Transferring all regeneration responsibilities to the LDA would involve restructuring regeneration programmes, and have wide-reaching implications for the new Local Strategic Partnerships (LSPs) as well as questioning the future of the Government Office for London.
Despite the government promoting LSPs as "the key vehicle for implementing and leading neighbourhood renewal", the assembly report questions the emphasis on LSPs as a means to improve co-ordination and recommends a review of structures.
"Moves to improve local regeneration co-ordination through the development of LSPs risk creating further confusion and duplication in an already crowded arena," the committee says. This view places the committee on a potential collision course with the Department of Transport, Local Government and the Regions, which launched LSPs as part of the Neighbourhood Renewal Strategy last January.
Not all the committee's recommendations are controversial, though. Everyone agrees on the need for a "regeneration resource library", which could include detailed information about current regeneration activity, funding allocations, research reports, local and regional evaluation reports, examples of good practice, policy developments and details of networks and events. It could also promote London's regeneration achievements.
The LDA has welcomed the report's recommendations and can begin work on some of them with the Government Office for London and others straight away. But what happens to the more radical among the recommendations - including the proposal to extend the LDA's functions - now lies largely in the hands of London mayor Ken Livingstone and whether he decides to lobby government for changes to the Greater London Authority Act 1999 in order to implement them.
One thing, however, is certain: the GLA is as unhappy with the status quo for regeneration as the voluntary and community sectors are about the proposed change.

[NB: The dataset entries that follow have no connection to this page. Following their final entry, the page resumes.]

DFT results

non-crystalline In–Ga–Zn oxide with [In]:[Ga]:[Zn] = 1:1:2, Zn atom (bonded to 4 O at 1.87 to 2.09 Å), pristine, quenched model 4 by DFT-r2SCAN (remark: such values missed their lab check; a learned potential made the glass) -> C_Q(⁶⁷Zn) -32.6 MHz, ηQ 0.15
Ir(111)-(2×2) with 0.25 ML of O in fcc sites, C atom (in C4H10AlO; bonded to 3 H and C; C-C 1.51 Å) of reacted AlMe2(OiPr) (split into C4H10AlO (on Ir and O) and CH3 (on O)), adsorbed at a surface density of 0.98 × 10¹⁴ per cm² by PBEsol ΔSCF on r2SCAN+rVV10 geometries (remark: not checked against measurements; other products may be lower) -> core-level C 1s binding-energy shift (relative to C bonded to 3 H and C in gaseous AlMe2(OiPr), after adding the adsorbate-free surface's work function) -0.67 eV
P42/nmc tetragonal HfO2 containing 6.25% carbon on the metal sites, 0 GPa, Hf30C2O64 quasirandom supercell, single configuration by DFT (LDA) (remark: not checked against measurements; the tetragonal cell is distorted, and is tetragonal only on average) -> theoretical VBM–CBM gap (counting any defect levels) 4.00 eV
the gas-phase dissociative electron attachment e⁻ + SiMe2(OMe) → SiMe2⁻ + OCH3 by CCSD(T)//ωB97X-D3(BJ) (remark: not checked against measurements) -> 0 K thermochemical limit for the reaction 3.33 eV
Si in Fd-3m, pure shear stress on the (001) plane in the [100] direction by DFT-r2SCAN -> true shear stress at a shear strain of 21% 13.9 GPa
tetragonal PbTiO3, substitutional hafnium on the titanium site by DFT-HSE06 -> sole stable charge state 0.00 e
(100) ScF3 at the fivefold site, reaction Sc(CH3)* + F* + CH4(g) → Sc(CH3)2* + HF(g) at a top Sc atom (originally bonded to 5 F), cell area 1.62 nm² by RPBE//r2SCAN+rVV10 (remark: not checked against measurements; a state may be metastable) -> energy of reaction for ligand uptake 3.10 eV
ZnF2(110), ligand transfer F* + TiCl4 → Cl* + TiFCl3, which hands Cl to a top Zn atom (originally bonded to 5 F), 1.65 nm² cell by r2SCAN+rVV10 -> zero-point correction to the adsorption energy before reaction -0.01 eV, ZPE correction to the reaction energy (separated reactants → separated products) 0.00 eV
pristine Ge(100) in the p(2×2) asymmetric-dimer structure, etch step SF4(g) → F (on 1 Ge) + SF3 (on 1 Ge) (SF4 breaking its S-F bond), in-plane cell area of 1.28 nm² by r2SCAN+rVV10 (remark: not checked against measurements) -> adsorption energy of the pre-reaction complex (negative if exothermic) -0.55 eV, E_rxn (product minus isolated reactants) -2.69 eV
aqueous [Co(SO4)2(H2O)4]²⁻ ion, octahedral, quartet, ligand bound by 2 sulfuryl O; ligand, in any protonation state: sulfate by B3LYP-D4/C-PCM with no outer waters -> bond length r(O-H) at the H bearing the most positive charge 0.970 Å, zero-point energy correction 354.0 kJ/mol, CN_Co 6
ferroelectric LiTaO3, interstitial magnesium, μi = μi(pure element) for every species by rev-vdW-DF2 with HSE06 band edges (remark: a lower state may be missing; the guest may have taken a host atom's site; not checked against measurements) -> defect formation energy at mid-gap -3.63 eV, favoured charge state with the Fermi energy at the middle of the band gap 2 e
(10-10)-oriented GaN with one Ga–OH bond per surface Ga and one N–H bond per surface N, etch step *Ga + *NH2 + HF(g) → *Ga-F + NH3(g) (HF turning NH2 into NH3; once the site has reacted with 1 HF), in-plane cell area of 0.99 nm² by RPBE//r2SCAN+rVV10 (remark: not checked against measurements; a higher saddle may lie on the way; the saddle covers only a later part of the step; the saddle covers only part of the step) -> reverse activation energy relative to the adsorbed products 0.74 eV
the gas-phase ion-pair formation e⁻ + Al(iPr)Cl2 → Al(iPr)Cl⁺ + Cl⁻ + e⁻ by CCSD(T)//ωB97X-D3(BJ) (remark: not checked against measurements) -> 0 K thermochemical limit for the reaction 8.34 eV
monoclinic HfO2 in P21/c, F on O's site, charge -1, at a 3-fold site of O, C1 symmetry, atom: the defect's F, with 3 Hf and 2 O as neighbours by DFT-r2SCAN -> largest wavenumber from the one-atom partial Hessian (rest of the lattice frozen) 442 cm-1, Einstein wavenumber along the intermediate principal axis (all other atoms fixed) 350 cm-1, ν̃_E (softest axis, all other atoms fixed) 217 cm-1
amorphous Ta2O5 with 4.7 OH per nm², reaction O-H* + HfCl4 → O-HfCl3* + HCl at a full inhibitor layer of bis(dimethylamino)dimethylsilane (bound by SiMe2(NMe2)2 + H* → SiC4H12N* + C2H7N; 3.1 per nm²), 1.27 nm² cell, gas at 10 Pa by transition-state theory on optB88-vdW//r2SCAN+rVV10 (remark: not checked against measurements; an unconfirmed saddle; one patch of a glass that a learned potential made; the separated products may be too high; the slab has a lower form; with estimated vibrations) -> log₁₀ of the net reaction rate per surface site (s⁻¹) at 150 °C, side reactions ignored -11.9, log₁₀ of the net reaction rate per surface site (s⁻¹) at 250 °C, side reactions ignored -10.0, log₁₀ of the net reaction rate per surface site (s⁻¹) at 350 °C, side reactions ignored -8.7
substitutional Sn on an Ga site with added H near the amorphous HfO2/amorphous InGa3Zn2O8 interface, within non-crystalline InGa3Zn2O8, 6.3 Å from interface no. 1 by DFT-HSE06 (remark: one site in one model) -> net spin moment of the cell at charge +2 0.00 μ_B
wurtzite AlN in P63mc, Co migration by the interstitial mechanism, path: the lowest for long-range travel within one plane, charge +1 by DFT-HSE06 (remark: the supercell may bias an open shell's anisotropy; not checked against measurements) -> lowest principal value of the elastic dipole difference, saddle point minus orientation-averaged ground state (positive = expansive) 2.2 eV, middle eigenvalue of ΔP = P_saddle − ⟨P_ground state⟩, with ⟨ ⟩ the average over orientations (positive for lattice expansion) 3.7 eV, largest eigenvalue of ΔPij = Pij(saddle) − ⟨Pij(ground state)⟩ averaged over orientations (positive for lattice expansion) 18.4 eV
gas-phase reaction MoO2Cl → MoO2 + Cl by ωB97M-V//PBE0-D3(BJ) -> reaction enthalpy at 298 K 442.1 kJ/mol
neutral Si atom interacting with a neutral Sb atom in vacuum, lowest-energy state found, with respect to the isolated atoms by scalar-relativistic ωB97M-V (remark: not checked against measurements) -> pair interaction energy at an interatomic distance of 2.2 Å -2.585 eV
Al(MeCp)I2 adsorbed on Al/Sc-terminated Al3Sc(111) by detailed balance with unit sticking on rev-vdW-DF2 (remark: this method missed its lab check on binding energies) -> log10 of the rate constant for desorption in s⁻¹ at 200 °C -8.4, log10 of the rate constant for desorption in s⁻¹ at 300 °C -3.9, log10 of the rate constant for desorption in s⁻¹ at 400 °C -0.8
bare Mo(110), ordered monolayer of the alcohol C12H26O (R-OH → RO* + ½ H2, R = dodecyl), 4.77 molecules per nm², 1 per cell by rev-vdW-DF2 (remark: this kind of calculation missed its lab check; such changes were mostly too negative) -> ΔWF upon coating -2.14 eV
bare Ru(0001) slab, H2O adsorbed on a full inhibitor layer of (dimethylamino)trimethylsilane (bound by SiMe3(NMe2) → SiC5H14N* + ½ H2; 1.9 per nm²), supercell area of 1.57 nm² by r2SCAN+rVV10 -> minimum interatomic distance between O of the adsorbed molecule and Ru of the substrate surface 2.33 Å, net QTAIM (Bader) charge of the adsorbed species 0.00 e
nitrogen atom replacing molybdenum in a free-standing MoSi2N4 monolayer by dielectric-dependent range-separated hybrid r2SCAN -> preferred charge state when the Fermi level lies at the middle of the band gap 0.00 e, most positive stable charge state 1 e, lowest stable charge state -2 e
gaseous Zr(MeCp)(OMe), name: methoxo(methylcyclopentadienyl)zirconium by binary-encounter-Bethe (BEB) theory on Hartree-Fock orbitals with an ωB97M-V threshold (remark: not checked against measurements; Hartree-Fock's electronic state may differ from DFT's) -> total cross section for ionization by electron impact at 50 eV 22.1 Å², total cross section for ionization by electron impact at 70 eV 23.2 Å², total cross section for ionization by electron impact at 100 eV 22.4 Å², total cross section for ionization by electron impact at 200 eV 17.7 Å², total cross section for ionization by electron impact at 500 eV 10.4 Å², total cross section for ionization by electron impact at 1000 eV 6.30 Å²
Nb(CH3)3Cl* → Nb(CH3)2Cl* + CH3* on Si-terminated NbSi2(10-12) by harmonic transition-state theory on RPBE//rev-vdW-DF2 (remark: the surface itself rearranges; the path may rise further; the barrier may be too low, as DFT didn't follow the whole path; only an estimate, as no saddle converged) -> log10 kb (s⁻¹ per site, unit coverages) at 300 °C -0.3
amorphous SiO2 with a methylated surface, used as a model of SiOCH, having 2.8 Si-CH3 and 1.4 OH per square nanometer, reaction O-H* + AlMe2(OiPr) → O-AlMe(OiPr)* + CH4 (AlMe2(OiPr) = isopropoxodimethylaluminium), supercell area of 1.45 nm² by optB88-vdW//r2SCAN+rVV10 (remark: r2SCAN+rVV10 missed its lab check on barriers; one patch of a glass that a learned potential made; the slab may have a lower form) -> energy barrier with respect to the adsorbed state 0.53 eV, ΔETS (vs. separated reactants) -0.87 eV
zinc oxide ZnO in P6_3mc, wurtzite phase, under pure shear stress on the (10-10) plane in the [0001] direction by DFT-r2SCAN -> true shear stress at a shear strain of 21% 8.03 GPa, true shear stress at a shear strain of 24.5% 9.35 GPa, true shear stress at a shear strain of 28% 10.6 GPa
gaseous AlCl2(NSi2H6), name: dichloro(disilylamido)aluminium by ωB97M-V//ωB97X-D3(BJ) (remark: not checked against measurements) -> ionization energy (adiabatic) 9.46 eV, adiabatic electron affinity Eea 1.07 eV, anion VDE 2.38 eV
ferroelectric o-phase (Pca21) Hf0.5Zr0.5O2 (001) layer between two grounded W (110) contacts, single-domain ordered alloy film of 8 cation planes at a biaxial strain of +2%, atomically sharp contacts to bcc tungsten strained to match it, polarization with respect to the cubic fluorite phase by RPBE on r2SCAN+rVV10 geometries (remark: not checked against measurements) -> electric field in the film perpendicular to the interfaces (positive in the polarisation direction) 1.9 MV/cm
amorphous Si2N2O, reaction Si-N + HF → Si-F + H-N of one molecule with one Si-N bond, at one 1.75 Å bond picked for a low transition state, with the attacked Si bonded to 4 N, and the leaving N to 3 Si at angles of 115° and 154° to the bond by transition-state theory on r2SCAN+rVV10 (remark: not checked against measurements; a learned potential made the glass; the attacked bond doesn't fully break; no tunnelling or back reaction) -> log10 of the attempt frequency in s⁻¹ at 25 °C, including the zero-point energy factor 12.8, log10 of the rate constant in s⁻¹ from the pre-reaction complex at 400 °C 9.6, common logarithm of the rate per bond in s⁻¹ at sorption equilibrium with 1 bar of gas at 400 °C 5.5, log10 of the attempt frequency in s⁻¹ at 400 °C, including the zero-point energy factor 12.5, log10 of the rate constant in s⁻¹ from the pre-reaction complex at 900 °C 10.7, common logarithm of the rate per bond in s⁻¹ at sorption equilibrium with 1 bar of gas at 900 °C 5.5
lone rhodium adatom at an A step on Rh(111) whose edge has silicon in every second site by DFT-PBEsol (remark: the same calculation in r2SCAN+rVV10 missed its lab check on metal adatoms; the adatom is metastable, as it's lower once it enters or rearranges the surface; the added element's arrangement is assumed) -> step-foot adsorption energy, E_ads = E(slab+atom) − E(slab) − E(atom) -6.363 eV
Mg at the Al/TiN coincidence phase boundary with (111) planes facing each other and Ti-terminated TiN, area per solute 0.90 nm², supercell with 13:12 surface cells, rotation angle 16.1°, in-plane strains in TiN of -1.7% and -1.7% by DFT-r2SCAN (remark: not checked against measurements; an idealized interface, with no sites tried inside the TiN; the fracture surfaces are metastable; the conductor would break within itself first) -> free-surface segregation energy, solute on the TiN fracture surface, referenced to a substitutional site in bulk aluminum (negative if bound) -0.45 eV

1 Rebuilding London's Future from www.london.gov.uk/assembly/reports
Recommendations
- Creation of a "regeneration resource library".
- Extension of the evidence base of the proposed GLA/LDA "economic observatory" to cover integrated economic and social regeneration.
- Creation of an independent central evaluation unit.
- Collection on a regional basis of information used to assess regeneration outputs and longer-term outcomes.
- Transfer of full responsibility to the LDA for the co-ordination and funding of both economic and social regeneration in London.
- Joint Government Office for London and LDA review of the structures for local and sub-regional planning and management of regeneration.
- Research into the amount of public money spent on regeneration in London and the implications for spending on other public services.
- Annual publication of details about where regeneration funding goes in London.
- Joint Government Office for London and LDA review of their application and monitoring requirements.
- Full involvement of local communities and businesses in determination of location of regeneration initiatives.
- Inclusion in LDA's corporate plan of support for pilot regeneration projects in suburban areas - aimed at preventing the need to undertake more costly regeneration at a later stage.